Despite the new delay by Nielsen, Mr. Poltrack said CBS wants to use commercial ratings in the next upfront.

“That is our mission,” he said. “Hopefully we will accomplish that, but we need a lot of help from Nielsen, obviously.”

Nielsen plans to hold a client meeting before Thanksgiving to decide the time periods for the data streams it will deliver.

The delay was also cheered by cable and syndication executives.

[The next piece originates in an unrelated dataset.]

BaO(100)/cubic ZrO2(110); r²SCAN+rVV10; work of separation: 1.42 J/m²; shortest distance across: 2.04 Å; interface dipole: -2.04 eV
BaS3(101) with an InSe(0001) [P63/mmc] overlayer; r²SCAN+rVV10 with HSE06 band edges; valence offset (film less substrate): -0.50 eV; conduction offset (film less substrate): -1.83 eV
Se in place of Ge or Si at the interface of C49-TiSi2(010) on Si0.5Ge0.5(001), 0.81×10¹⁴ per cm²; r2SCAN (remark: an idealized interface; this method failed its lab check); segregation energy (from the interior of Si0.5Ge0.5): -2.88 eV; segregation energy (from the interior of C49-TiSi2): -2.52 eV; shift of the electron barrier (doped less clean): 0.02 eV
Pd(001) on AlN(10−10) (wurtzite structure); r²SCAN+rVV10 (remark: this method failed its lab check); work of separation: 2.78 J/m²; work of adhesion (at most twice the metal's surface energy): 2.78 J/m²; contact angle: 71 degrees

Cable executives have found many bugs in the way Nielsen measures commercial rating for cable, and Nielsen is not yet ready to produce commercial ratings for cable.

Most cable networks have opted out of Nielsen’s evaluative data, citing Nielsen’s inability to distinguish between national and local commercial breaks and other flaws.

“Taking the time to get it right is what’s essential, and that has become the prevailing voice in the marketplace,” said Sean Cunningham, president of the Cabletelevision Advertising Bureau.

Syndicators are concerned that they will be put at a disadvantage if commercial ratings are made available for broadcast but not for them.

“If the networks could go out into the upfront with it, we’d like to be able to go out into the upfront with it at the same time, if that’s the decision of the marketplace,” said Hadassa Gerber, director of research for the Syndicated Network Television Association.

Nielsen said its new delay will provide more time to address the cable and syndication problems so that the gap between when data for them and broadcast is released will be smaller.

There are other issues that need to be addressed in the commercial ratings debate.

Shari Anne Brill, director of programming for Carat, protests that all recording on VCRs will be counted as commercial viewing. She said high-priced competing Thursday night shows like “Grey’s Anatomy” and “CSI” add nearly a rating point to the count due to VCR recording.

“The networks have been getting credit for time-shifted viewing for years,” Ms. Brill said.